By a voice vote, with no members dissenting to back the White House plan, the House instead supported a four-year expiration date to three sections, including the infamous Section 215, which gives the FBI "secret search" power to get secret court approval to look for "any tangible thing" it wants in intelligence investigations.
This vote, on instructions to the conference committee finalizing the Patriot Act renewal recommendations, is a huge win for the bipartisan group that seeks reform, not blanket renewals and extensions.
Behind the scenes, Republicans and Democrats in the House had been waiting for weeks to vote against the administration and in favor of shorter sunsets.
The bill forced through the House this summer extended some provisions for ten years. Members of Congress know well that extending the sunset for that long would have removed any leverage for Congress to get information about how this administration or its successor, Republican or Democratic, uses these powers.
Even before this week's Washington Post article on the dramatic increase in secret records demands, advocates of reform in Congress were working hard to set the stage for Wednesday's vote. Last month, allies in the right-left coalition had counted heads and found a solid majority of House members in support of the shorter sunset provisions in the Senate bill. But House leadership refused to allow the vote. This time around, with a solid majority still in favor of reining in these powers, the House had no choice but to allow the vote.
We heard that opponents of reform had been trying to pressure lawmakers to change their votes, and that, as late as today, the administration had been calling members to pressure them not to vote for short sunsets.
But, with so many members ready to stand up to the White House, it seems the House leadership decided to support the motion, rather than look like they lost the vote. When members took the floor to cast their votes, not a single lawmaker spoke against it.
Even House Judiciary Chairman James Sensenbrenner of Wisconsin spoke in favor of the motion, although the House bill he worked on adopted the ten-year sunset approach. Representatives from astoundingly diverse political perspectives, from Democrat Rick Boucher of Virginia to Republican Dana Rohrabacher of California, and from Democrat Jerry Nadler of New York to Republican Connie Mack of Florida-all spoke out in favor of short sunsets for these controversial powers.
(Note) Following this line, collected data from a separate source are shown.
DFT results

Q: What does r2SCAN+rVV10 with HSE06 band edges give for orthorhombic NiSi(001)/tetragonal AlInP2(100) [zincblende (110)] (remark: this method failed a lab check: a barrier's change between two metals on one substrate)?
A: The n-type Schottky barrier height is 1.33 eV and the p-type Schottky barrier height is 0.856 eV.

Q: What does r2SCAN+rVV10 with HSE06 band edges give for rhombohedral MoB2(10-11)/cubic SrTe(100) (remark: this method failed a lab check: a barrier's change between two metals on one substrate)?
A: The n-type Schottky barrier height is 0.474 eV and the p-type Schottky barrier height is 1.72 eV.

Task: estimate the r2SCAN+rVV10 with HSE06 band edges result for α-In2Se3 monolayer (tetrahedral In down) on a NbC(100) electrode (remark: this method failed a lab check: a barrier's change between two contacts, against spectra).
Answer: n-type Schottky barrier height -0.00533 eV and p-type Schottky barrier height 1.54 eV

Task: estimate the r2SCAN with HSE06 band edges result for GaSb(110) covered by NbSi2 (remark: this method failed a lab check: a barrier's change between two contacts on one III–V crystal; this method failed a lab check: a barrier's change between two nitrides or other such compounds on Si or Ge).
Answer: n-type Schottky barrier height 0.421 eV and p-type Schottky barrier height 0.116 eV

Task: estimate the r2SCAN+rVV10 with HSE06 band edges result for Cmcm Pd3Te2(021) on Immm Li2PdO2(001) (remark: this method failed a lab check: a barrier's change between two metals on one substrate).
Answer: n-type Schottky barrier height 1.65 eV and p-type Schottky barrier height 1.60 eV

Task: estimate the r2SCAN+rVV10 with HSE06 band edges result for hexagonal VB2(10-11)/hexagonal Si3N4(10-10) (remark: this method failed a lab check: a barrier's change between two metals on one substrate).
Answer: n-type Schottky barrier height 3.11 eV and p-type Schottky barrier height 2.68 eV

Task: estimate the r2SCAN+rVV10 with HSE06 band edges result for L12-ordered CuAu3(100)/tetragonal Cu2WS4(001) (remark: this method failed a lab check: a barrier's change between two metals on one substrate).
Answer: n-type Schottky barrier height 0.672 eV and p-type Schottky barrier height 1.63 eV

Q: What does r2SCAN+rVV10 with HSE06 band edges give for TiN(001) on tetragonal zirconia-type ZrO2(101)?
A: The n-type Schottky barrier height is 1.22 eV.
Experiment gives TiN on ZrO2 a Schottky barrier for electrons of 2 eV (film, in ZrO2/SrO/ZrO2 capacitor stack, approximate, internal photoemission).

The Democratic leader Nancy Pelosi and the Ranking Member John Conyers of the Judiciary Committee generously allowed this motion - which is one of the few procedural rights of the House minority - to become a bipartisan effort.
As we waited for the debate to begin, we were still counting votes. Soon after lawmakers started speaking, however, it was clear that reformers had the won the day.
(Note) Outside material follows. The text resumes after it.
With DFT-r2SCAN, we obtain for ordered Hf0.25Zr0.25Ti0.5N (I-4m2, #119) an elastic constant C33 of 562.1 GPa, an elastic constant C44 of 145.4 GPa, a Poisson's ratio (Hill average) of 0.241, a longitudinal speed of sound in a polycrystal of 7.882 km/s, a transverse speed of sound in a polycrystal of 4.606 km/s and an elastic Debye temperature of 688.8 K. Calculations on TaNb2CN2 (P3m1, #156) with DFT-PBEsol yield an elastic constant C33 of 825.8 GPa, an elastic constant C44 of 183.5 GPa, a Drude plasma energy (mean over directions) of 3.853 eV, a Drude plasma energy (in the basal plane) of 4.473 eV, a Drude plasma energy (along c) of 2.127 eV and a resistivity times mean free path, ρλ (mean over directions) of 14.19 10⁻¹⁶ Ω m². Experimentally, unstrained ZnO (P63mc) has a longitudinal speed of sound of 5.96 km/s (Voigt-Reuss-Hill average of measured elastic constants). Experimentally, unstrained ZnO (hexagonal, P63mc) has a C33 of 217 GPa and a C44 of 42.47 GPa (single crystal, 298 K). Experimentally, unstrained ZnO (zincite, P63mc) has a Poisson's ratio of 0.357 (polycrystal, 298 K, 99% dense, ultrasonic interferometry). Calculations on wurtzite zinc monoxide (under uniaxial strain of +1.5% in the [0001] direction) with DFT-PBEsol yield an elastic constant C33 of 227.7 GPa, an elastic constant C44 of 34.98 GPa, an energy relative to the unstrained cell of 0.988 meV/atom, a uniaxial stress, positive in tension of 2.239 GPa, a Poisson's ratio (Hill average) of 0.371 and a longitudinal speed of sound in a polycrystal of 5.881 km/s. With DFT-PBEsol, we obtain for Ta3NbC4 (P4/mmm) an elastic constant C33 of 780.6 GPa, an elastic constant C44 of 173.6 GPa, a Poisson's ratio (Hill average) of 0.238, a longitudinal speed of sound in a polycrystal of 6.962 km/s, a transverse speed of sound in a polycrystal of 4.080 km/s and an elastic Debye temperature of 606.1 K. In the lab, unstrained GeO2 (P42/mnm) shows a C33 of 599.4 GPa (single crystal, ultrasonics). In the lab, unstrained GeO2 (rutile structure, P42/mnm) shows a C44 of 161.5 GPa (298 K). In the lab, unstrained GeO2 (rutile, P42/mnm) shows a longitudinal speed of sound of 8.56 km/s (298 K). In the lab, unstrained GeO2 (tetragonal, P42/mnm) shows a Poisson's ratio of 0.26. Calculations on rutile GeO2 (P42/mnm) (-0.5% biaxial strain in the (001) plane) with DFT-PBEsol yield an elastic constant C33 of 533.4 GPa, an elastic constant C44 of 146.1 GPa, an energy relative to the unstrained cell of 0.624 meV/atom, a mean in-plane stress, positive in tension of -1.851 GPa, a Poisson's ratio (Hill average) of 0.263 and a longitudinal speed of sound in a polycrystal of 8.207 km/s. When SnO2 (P42/mnm) is measured, the C33 is 449.6 GPa (single crystal), the C44 is 103.1 GPa (single crystal, 300 K) and the Poisson's ratio is 0.294 (rutile, 298 K, Hill average from single-crystal constants, ultrasonic pulse). Calculations on rutile tin(IV) oxide (relaxed from the Pnnm structure) with DFT-PBEsol yield an elastic constant C33 of 406.2 GPa, an elastic constant C44 of 89.66 GPa, an energy relative to the rutile structure of 0.000 meV/atom and a Poisson's ratio (Hill average) of 0.301. With DFT-r2SCAN, we obtain for TiMoC (I41md, #109) an elastic constant C33 of 277.1 GPa, an elastic constant C44 of 97.63 GPa, a Drude plasma energy (mean over directions) of 2.936 eV, a Drude plasma energy (in the basal plane) of 3.141 eV, a Drude plasma energy (along c) of 2.473 eV and a resistivity times mean free path, ρλ (mean over directions) of 14.52 10⁻¹⁶ Ω m². With DFT-PBEsol, we obtain for ordered Mg0.5Zn0.5Te (R3m, #160) an elastic constant C33 of 75.98 GPa, an elastic constant C44 of 13.03 GPa, a Poisson's ratio (Hill average) of 0.330, a longitudinal speed of sound in a polycrystal of 3.690 km/s, a transverse speed of sound in a polycrystal of 1.857 km/s and an elastic Debye temperature of 198.2 K. Calculations on Ge2SiC (P-4m2) (-3% uniaxial strain along [001]) with DFT-PBEsol yield an elastic constant C33 of 200.2 GPa, an elastic constant C44 of 96.43 GPa, an energy relative to the unstrained cell of 7.468 meV/atom, a uniaxial stress, positive in tension of -4.805 GPa, a Poisson's ratio (Hill average) of 0.238 and a longitudinal speed of sound in a polycrystal of 6.738 km/s. As measured, SiO2 (P42/mnm) has a C33 of 775 GPa (stishovite, Brillouin scattering), a C44 of 258 GPa (single crystal, Brillouin scattering), a Poisson's ratio of 0.204 (ultrasonic sound velocities), a longitudinal speed of sound of 11.78 km/s (stishovite, polycrystal, 298 K, ultrasonic interferometry), a transverse speed of sound of 7.12 km/s (stishovite, polycrystal, 298 K, ultrasonic interferometry) and a Debye temperature of 1183 K (single crystal, from elastic constants, mean sound speed from measured single-crystal elastic constants). With DFT-PBEsol, we obtain for stishovite (SiO2) (P42/mnm) an elastic constant C33 of 720.5 GPa, an elastic constant C44 of 244.1 GPa, a Poisson's ratio (Hill average) of 0.208, a longitudinal speed of sound in a polycrystal of 11.67 km/s, a transverse speed of sound in a polycrystal of 7.083 km/s and an elastic Debye temperature of 1174 K. With DFT-PBEsol, we obtain for ordered Si0.5Ge0.5 (P-6m2, #187) an elastic constant C33 of 188.5 GPa, an elastic constant C44 of 43.49 GPa, a Poisson's ratio (Hill average) of 0.220, a Vickers hardness (empirical estimate) of 8.440 GPa, a longitudinal speed of sound in a polycrystal of 6.288 km/s and a transverse speed of sound in a polycrystal of 3.768 km/s. With DFT-PBEsol, we obtain for cristobalite-type boron arsenate (I-4, #82) ((001) in-plane biaxial strain of +0.5%) an elastic constant C33 of 103.1 GPa, an elastic constant C44 of 48.24 GPa, an energy relative to the unstrained cell of 0.066 meV/atom, a mean in-plane stress, positive in tension of 0.327 GPa, a Poisson's ratio (Hill average) of 0.185 and a longitudinal speed of sound in a polycrystal of 5.457 km/s. With DFT-PBEsol, we obtain for InAlN2 (R-3m) (+1% biaxial strain in the (0001) plane) an elastic constant C33 of 445.8 GPa, an elastic constant C44 of 118.6 GPa, an energy relative to the unstrained cell of 3.136 meV/atom, a mean in-plane stress, positive in tension of 4.841 GPa, a Poisson's ratio (Hill average) of 0.237 and a longitudinal speed of sound in a polycrystal of 7.452 km/s. In experiments on TiNbCN (alloy, Fm-3m), the Poisson's ratio is 0.22 (sound velocity). With DFT-PBEsol, we obtain for TiNbCN (I41md, #109) an elastic constant C33 of 616.2 GPa, an elastic constant C44 of 168.0 GPa, a Poisson's ratio (Hill average) of 0.224, a longitudinal speed of sound in a polycrystal of 9.201 km/s, a transverse speed of sound in a polycrystal of 5.486 km/s and an elastic Debye temperature of 833.2 K. Calculations on CsO (P63/mmc) with DFT-PBEsol yield an elastic constant C33 of 26.03 GPa, an elastic constant C44 of 12.31 GPa and a Poisson's ratio (Hill average) of 0.420. With DFT (LDA), we obtain for ordered Sc0.5Ga0.5N (R-3m, #166) an elastic constant C33 of 456.9 GPa, an elastic constant C44 of 107.5 GPa, a Poisson's ratio (Hill average) of 0.270, a longitudinal speed of sound in a polycrystal of 8.479 km/s, a transverse speed of sound in a polycrystal of 4.762 km/s and an elastic Debye temperature of 731.1 K. Calculations on ordered Mg0.5Zn0.5Se (R-3m, #166) ((0001) in-plane biaxial strain of -1%) with DFT-PBEsol yield an elastic constant C33 of 138.0 GPa, an elastic constant C44 of 36.72 GPa, an energy relative to the unstrained cell of 2.016 meV/atom, a mean in-plane stress, positive in tension of -1.533 GPa, a Poisson's ratio (Hill average) of 0.278 and a longitudinal speed of sound in a polycrystal of 4.920 km/s. With DFT-PBEsol, we obtain for Ge2C (I41/amd, #141) an elastic constant C33 of 191.2 GPa, an elastic constant C44 of 94.62 GPa, a Poisson's ratio (Hill average) of 0.308 and a Vickers hardness (empirical estimate) of 7.867 GPa. Calculations on Ti2CuAl (P4/mmm, #123) with DFT-PBEsol yield an elastic constant C33 of 183.3 GPa, an elastic constant C44 of 107.3 GPa, a Poisson's ratio (Hill average) of 0.287, a longitudinal speed of sound in a polycrystal of 6.435 km/s, a transverse speed of sound in a polycrystal of 3.515 km/s and an elastic Debye temperature of 476.2 K. With DFT-PBEsol, we obtain for RbYS2 (R-3m, #166) ((0001) in-plane biaxial strain of +0.8%) an elastic constant C33 of 79.44 GPa, an elastic constant C44 of 27.67 GPa, an energy relative to the unstrained cell of 1.001 meV/atom, a mean in-plane stress, positive in tension of 0.770 GPa, a Poisson's ratio (Hill average) of 0.238 and a longitudinal speed of sound in a polycrystal of 4.711 km/s. In the lab, NaNO3 (R-3c) shows a C33 of 37.4 GPa (soda niter, single crystal, 298 K), a C44 of 11.3 GPa (nitratine, single crystal, 298 K) and a longitudinal speed of sound of 5.31 km/s (298 K). With DFT-PBEsol, we obtain for calcite-type nitrate of soda an elastic constant C33 of 31.79 GPa, an elastic constant C44 of 14.56 GPa, a Poisson's ratio (Hill average) of 0.292, a longitudinal speed of sound in a polycrystal of 4.567 km/s, a transverse speed of sound in a polycrystal of 2.475 km/s and an elastic Debye temperature of 355.1 K. With DFT-PBEsol, we obtain for YZn5 (P6/mmm) an elastic constant C33 of 185.9 GPa, an elastic constant C44 of 67.79 GPa, a Poisson's ratio (Hill average) of 0.241, a longitudinal speed of sound in a polycrystal of 4.921 km/s, a transverse speed of sound in a polycrystal of 2.874 km/s and an elastic Debye temperature of 374.7 K. With DFT-PBEsol, we obtain for SrAg2Si2 (I4/mmm) an elastic constant C33 of 149.0 GPa, an elastic constant C44 of 55.77 GPa, a Poisson's ratio (Hill average) of 0.263, a longitudinal speed of sound in a polycrystal of 4.911 km/s, a transverse speed of sound in a polycrystal of 2.787 km/s and an elastic Debye temperature of 342.4 K. With DFT-r2SCAN, we obtain for NiAgCu2 (P4/mmm, #123) an elastic constant C33 of 182.1 GPa, an elastic constant C44 of 83.75 GPa, a Drude plasma energy (mean over directions) of 5.961 eV, a Drude plasma energy (in the basal plane) of 5.832 eV, a Drude plasma energy (along c) of 6.212 eV and a resistivity times mean free path, ρλ (mean over directions) of 9.195 10⁻¹⁶ Ω m². With DFT-PBEsol, we obtain for ordered In0.5Sc0.5N (P3m1, #156) an elastic constant C33 of 157.6 GPa, an elastic constant C44 of 48.30 GPa, a Poisson's ratio (Hill average) of 0.349, a longitudinal speed of sound in a polycrystal of 6.181 km/s, a transverse speed of sound in a polycrystal of 2.980 km/s and an elastic Debye temperature of 406.3 K. Calculations on GaAl3N4 (I-42m) with DFT-PBEsol yield an elastic constant C33 of 283.0 GPa, an elastic constant C44 of 172.3 GPa, a Poisson's ratio (Hill average) of 0.255, a Vickers hardness (empirical estimate) of 17.49 GPa, a longitudinal speed of sound in a polycrystal of 9.372 km/s and a transverse speed of sound in a polycrystal of 5.374 km/s. With DFT-PBEsol, we obtain for scheelite SrWO4 (I41/a) an elastic constant C33 of 104.2 GPa, an elastic constant C44 of 31.26 GPa, a Poisson's ratio (Hill average) of 0.305, a longitudinal speed of sound in a polycrystal of 4.223 km/s, a transverse speed of sound in a polycrystal of 2.235 km/s and an elastic Debye temperature of 305.0 K. Calculations on SrHgO2 (R-3m, #166) with DFT-PBEsol yield an elastic constant C33 of 193.7 GPa, an elastic constant C44 of 5.19 GPa and a Poisson's ratio (Hill average) of 0.387. Calculations on HfZr2N3 (I4/mmm) with DFT-r2SCAN yield an elastic constant C33 of 541.3 GPa, an elastic constant C44 of 126.6 GPa, a Drude plasma energy (mean over directions) of 7.220 eV, a Drude plasma energy (in the basal plane) of 8.129 eV, a Drude plasma energy (along c) of 4.924 eV and a resistivity times mean free path, ρλ (mean over directions) of 8.681 10⁻¹⁶ Ω m². Calculations on RbScS2 (R-3m, #166) with DFT-PBEsol yield an elastic constant C33 of 103.3 GPa, an elastic constant C44 of 32.80 GPa, a Poisson's ratio (Hill average) of 0.243, a longitudinal speed of sound in a polycrystal of 5.265 km/s, a transverse speed of sound in a polycrystal of 3.068 km/s and an elastic Debye temperature of 353.5 K. With DFT-PBEsol, we obtain for AgAlTe2 (I-42d) an elastic constant C33 of 62.71 GPa, an elastic constant C44 of 23.80 GPa, a highest zone-centre vibration of the computed cell of 311.9 cm⁻¹, a Poisson's ratio (Hill average) of 0.343, a longitudinal speed of sound in a polycrystal of 3.687 km/s and a transverse speed of sound in a polycrystal of 1.803 km/s. With DFT-PBEsol, we obtain for ordered Ga0.5Al0.5N (P3m1, #156) an elastic constant C33 of 380.7 GPa, an elastic constant C44 of 97.25 GPa, a Poisson's ratio (Hill average) of 0.259, a Vickers hardness (empirical estimate) of 16.98 GPa, a longitudinal speed of sound in a polycrystal of 8.539 km/s and a transverse speed of sound in a polycrystal of 4.871 km/s.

It was only a few months ago that the Justice Department had strongly opposed any sunsets, suggesting that federal agents wouldn't use temporary powers. That was a flimsy argument and one that the House wisely rejected.
Without your efforts, however, our Congressional representatives would not have had the support to stand up to the arm-twisting of the White House, which was determined to make President Bush's dream of an entirely permanent Patriot Act a reality.
We should savor our victory in this pitched battle for the protection of our civil liberties. Clearly, however, much more needs to be done. The inherently abusive powers of the Patriot Act need to be reformed.
There's no doubt that the Post article highlighted the potential for abuse. It describes a hundredfold increase in "National Security Letters" issued annually by the government. The Patriot Act opened the floodgates to the extensive use of these secretive search tools by eliminating the requirement for facts connecting records sought to a suspected foreign terrorist. We have a great deal of work ahead of us to bring that power and the others in line with the checks and balances of our Constitution.
In the coming days, we will report back to you with news as the conference committee meets. The bottom line is that your commitment to the Constitution helped move this process from a nearly blank check to the executive branch to a bipartisan effort to honor our values of privacy, liberty and due process.